CodeLAB: Automated Code Assessment

🚧

This article is a work-in-progress. If you are interested in more details feel free to contact me at [email protected]

CodeLAB is an automated code assessment platform I designed and developed during my time at the University of Manchester. I created the platform to increase the efficiency of supervisors by elevating the burden of repetitive and tedious portions of the marking process. The application serves as an end-to-end platform, from creating assignments for students to validating submitted programmatic solutions against their expected outputs.

Architecture Choices

An architectural comparison of monolithic and microservices architectures.

I opted to design the platform using a microservices architecture. This choice would help me to create an easily scalable and maintainable solution whilst also providing me with the technical experience of working with microservices. This approach did bring some challenges, notably in data management and service orchestration but these difficulties helped me to develop my skillset.

A diagram of the publish-subscribe design pattern.

The solution necessitates a good UX and part of that is responsivity. However, when tests for code are being run it takes an undetermined amount of time. The publish-subscribe design pattern was leveraged to keep the user informed about any events relating to their submissions in real time.

Architechting CodeLAB

The final architecture diagram for CodeLAB.

The back end has been segmented into four separate microservice containers: the problem service, the status service, the code runner service, and the submission service. The code runner can dynamically create new containers used short-term as runners. The problem and submission services persist data and are connected to independent instances of a MongoDB server. The status service is connected to a RabbitMQ server which is used as an event broker. All back-end microservice components are attached to a private network interface to prevent direct external access and required APIs are exposed through the Envoy API Gateway. Additionally, Prometheus is connected to the Envoy API Gateway for monitoring.

The Next.JS server handles SSR and any server-side operations for the front end. It is connected to its own MongoDB instance to store user data and is attached to a separate network interface to create a network boundary between the other services as they are not required to directly communicate. The Next.JS server is exposed through the Envoy API gateway.
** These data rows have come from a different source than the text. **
Compound	Symmetry	Theory	VLT (10 nm film) [%]
La₂Ir₃AuSb₄	P4̄m2, No. 115	ML-r²SCAN	33.0
Ti₈CP₄	R3̄m, No. 166	ML-r²SCAN	24.5
RbAmSe₄	P4/nbm, No. 125	ML-r2SCAN+rVV10	74.3
La₃Sn₇Au₁₁	Amm2, No. 38	ML-r²SCAN	21.8
CaLa₂Cu₈Ag	P1, No. 1	ML-r²SCAN	30.4
Ta₅MnIr₄	P4/mmm, No. 123	ML-r²SCAN	18.5
Al₄Pt₃Ga₁₆	P4/mmm, No. 123	ML-r²SCAN	10.1
PtSbS	P3̄, No. 147	ML-r2SCAN+rVV10	30.1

The microservices within the system were designed to be stateless. This meant that any request would not depend on a request made before it. Designing the microservices to be stateless allows them to be replicated in deployments. Replicatable microservices are beneficial for deployment as they allow the system to be scaled easily. Moreover, it makes the system more reliable and performant as requests are spread across multiple instances of a service. This characteristic prevents a single service from becoming overloaded.

Running Tests

The code runner service handles the execution of arbitrary code and the evaluation of tests. Execution of arbitrary code on a system brings substantial security concerns. I decided to use a containerization technique leveraging Docker for the code runner service as it can efficiently and securely execute short-lived code. I used the Docker Python Software Development Kit (SDK) to dynamically build execution environments where code could be safely executed without affecting the host.

Docker Hub’s public repository of container images was used as a basis to create execution environments. Many existing container images created by organizations and the community are already available. Container images with the required dependencies for executing code in Python, Java, JavaScript, C, and Prolog were already available and used in the code runner service.

A code flow diagram showing the execution path when a user triggers tests for their solution to be run.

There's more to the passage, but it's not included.